> [Work instructions]:
Using the gold market report below, please mark each statement yes or no according to whether it agrees with the report, and quote the deciding words exactly: (a) the low of $1,596.70 an ounce was the metal's weakest since June; (b) U.S. gold futures for April delivery settled at $1,609.50; (c) physical demand from China was plentiful during the Lunar New Year holiday.
START Extract to read
Photo: Hans-Peter Merten | Photographer's Choice

Gold ended the session on Friday hunkered at a six-month low, as a breach of key chart support levels attracted more sellers who briefly sent the precious metal below $1,600.

Softer appetite for the precious metal from investors and a dearth of physical demand from China during the Lunar New Year holiday put the metal on track to slip 3 percent this week, its biggest weekly drop since June.

The yellow metal hit a low of $1,596.70 an ounce, its weakest since Aug. 16, before recovering to claw back above $1,600. U.S. gold futures for April delivery ended down more than 1.60 percent, settling at $1,609.50

"The 1,625 level was a big support and once that was broken, stop-selling orders kicked off and now we are in a new range of $1,550 to $1,625," said Adrien Biondi, head of precious metals trading at Commerzbank.

Sell stops are automatic technical selling signals that start after prices break through key support levels, which allow traders to limit losses in a falling market.
END Extract to read
START Data extract
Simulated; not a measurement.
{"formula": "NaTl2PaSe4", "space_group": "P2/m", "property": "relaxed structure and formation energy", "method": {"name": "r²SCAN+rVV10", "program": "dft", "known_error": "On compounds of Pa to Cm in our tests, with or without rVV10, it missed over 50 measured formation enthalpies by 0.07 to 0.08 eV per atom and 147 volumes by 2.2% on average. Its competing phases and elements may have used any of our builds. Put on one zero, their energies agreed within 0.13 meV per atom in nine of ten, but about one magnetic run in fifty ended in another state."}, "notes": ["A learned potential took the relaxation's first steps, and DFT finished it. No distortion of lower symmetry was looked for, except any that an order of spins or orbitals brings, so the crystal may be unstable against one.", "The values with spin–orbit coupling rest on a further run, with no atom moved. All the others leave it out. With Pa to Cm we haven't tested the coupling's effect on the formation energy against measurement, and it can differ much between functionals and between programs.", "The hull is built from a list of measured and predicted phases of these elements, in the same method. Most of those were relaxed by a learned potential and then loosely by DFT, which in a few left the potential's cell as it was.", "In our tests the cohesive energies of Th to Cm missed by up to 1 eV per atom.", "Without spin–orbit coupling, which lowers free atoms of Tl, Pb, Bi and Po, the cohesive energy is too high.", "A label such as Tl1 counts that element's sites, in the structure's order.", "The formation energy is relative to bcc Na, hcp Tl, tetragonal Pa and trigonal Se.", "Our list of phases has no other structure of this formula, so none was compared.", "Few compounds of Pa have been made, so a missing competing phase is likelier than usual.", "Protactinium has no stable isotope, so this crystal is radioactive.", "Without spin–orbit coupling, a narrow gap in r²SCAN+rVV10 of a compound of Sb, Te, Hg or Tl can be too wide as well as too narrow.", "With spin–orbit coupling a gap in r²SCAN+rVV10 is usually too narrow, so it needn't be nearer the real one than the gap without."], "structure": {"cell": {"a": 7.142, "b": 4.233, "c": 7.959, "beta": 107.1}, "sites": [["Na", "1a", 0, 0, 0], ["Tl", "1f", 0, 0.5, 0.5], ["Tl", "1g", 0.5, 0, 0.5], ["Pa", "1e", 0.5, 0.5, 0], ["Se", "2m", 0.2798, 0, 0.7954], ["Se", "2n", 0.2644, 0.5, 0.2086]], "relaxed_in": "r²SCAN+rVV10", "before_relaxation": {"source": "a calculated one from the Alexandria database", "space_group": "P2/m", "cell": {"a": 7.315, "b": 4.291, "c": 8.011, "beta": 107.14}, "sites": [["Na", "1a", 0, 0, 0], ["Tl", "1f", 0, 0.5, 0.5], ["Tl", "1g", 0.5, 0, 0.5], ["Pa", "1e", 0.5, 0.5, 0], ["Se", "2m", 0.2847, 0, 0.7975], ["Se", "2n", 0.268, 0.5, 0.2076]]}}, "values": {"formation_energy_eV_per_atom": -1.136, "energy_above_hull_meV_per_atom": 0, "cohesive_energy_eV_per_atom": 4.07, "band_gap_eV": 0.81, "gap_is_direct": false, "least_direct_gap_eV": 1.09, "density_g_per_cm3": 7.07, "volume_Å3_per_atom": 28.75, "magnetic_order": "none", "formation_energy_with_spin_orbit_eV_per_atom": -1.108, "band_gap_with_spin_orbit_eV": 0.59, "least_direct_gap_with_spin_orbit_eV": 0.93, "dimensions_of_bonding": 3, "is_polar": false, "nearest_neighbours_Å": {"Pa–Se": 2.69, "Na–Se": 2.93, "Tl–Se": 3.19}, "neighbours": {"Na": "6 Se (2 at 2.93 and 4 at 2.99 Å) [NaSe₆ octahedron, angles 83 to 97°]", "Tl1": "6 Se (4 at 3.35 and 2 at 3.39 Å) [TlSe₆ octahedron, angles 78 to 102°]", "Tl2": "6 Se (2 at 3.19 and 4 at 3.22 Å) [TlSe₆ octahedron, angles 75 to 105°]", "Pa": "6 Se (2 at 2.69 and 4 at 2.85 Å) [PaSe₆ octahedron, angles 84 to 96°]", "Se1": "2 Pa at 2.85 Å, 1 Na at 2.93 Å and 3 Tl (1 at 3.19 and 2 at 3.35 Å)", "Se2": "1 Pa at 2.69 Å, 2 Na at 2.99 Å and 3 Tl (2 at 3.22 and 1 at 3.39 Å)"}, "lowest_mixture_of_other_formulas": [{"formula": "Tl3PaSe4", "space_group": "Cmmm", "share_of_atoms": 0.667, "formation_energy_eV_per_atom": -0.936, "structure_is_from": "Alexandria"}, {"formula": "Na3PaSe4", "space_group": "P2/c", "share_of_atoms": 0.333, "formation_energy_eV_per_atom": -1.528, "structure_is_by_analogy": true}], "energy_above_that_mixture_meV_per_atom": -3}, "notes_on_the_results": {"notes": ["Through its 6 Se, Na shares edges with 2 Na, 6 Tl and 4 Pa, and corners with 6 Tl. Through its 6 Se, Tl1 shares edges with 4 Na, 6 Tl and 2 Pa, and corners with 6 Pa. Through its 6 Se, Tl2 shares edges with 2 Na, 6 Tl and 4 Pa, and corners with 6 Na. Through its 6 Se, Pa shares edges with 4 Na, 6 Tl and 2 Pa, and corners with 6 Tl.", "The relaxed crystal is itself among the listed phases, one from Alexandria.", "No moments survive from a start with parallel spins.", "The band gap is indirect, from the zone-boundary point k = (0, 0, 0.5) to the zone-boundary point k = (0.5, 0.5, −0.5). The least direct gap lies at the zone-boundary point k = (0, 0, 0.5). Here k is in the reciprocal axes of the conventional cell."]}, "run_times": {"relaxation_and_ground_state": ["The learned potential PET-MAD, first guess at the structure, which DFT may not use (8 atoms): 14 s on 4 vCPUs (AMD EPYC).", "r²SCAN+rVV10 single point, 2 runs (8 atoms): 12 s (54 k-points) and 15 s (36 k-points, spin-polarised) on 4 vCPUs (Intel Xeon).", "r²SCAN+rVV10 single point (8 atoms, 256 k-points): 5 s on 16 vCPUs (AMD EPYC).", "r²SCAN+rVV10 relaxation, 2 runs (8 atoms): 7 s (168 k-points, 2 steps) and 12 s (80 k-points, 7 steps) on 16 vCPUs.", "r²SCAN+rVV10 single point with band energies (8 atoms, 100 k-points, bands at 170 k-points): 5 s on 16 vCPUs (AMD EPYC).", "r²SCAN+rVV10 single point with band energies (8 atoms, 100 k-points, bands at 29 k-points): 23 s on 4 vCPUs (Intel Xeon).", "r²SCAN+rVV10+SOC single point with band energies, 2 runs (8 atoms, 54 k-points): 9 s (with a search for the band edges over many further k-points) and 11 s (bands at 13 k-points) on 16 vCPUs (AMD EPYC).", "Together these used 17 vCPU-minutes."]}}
END Data extract
> [Expected answer]:
(a) No: "its weakest since Aug. 16"
(b) Yes: "U.S. gold futures for April delivery ended down more than 1.60 percent, settling at $1,609.50"
(c) No: "a dearth of physical demand from China during the Lunar New Year holiday"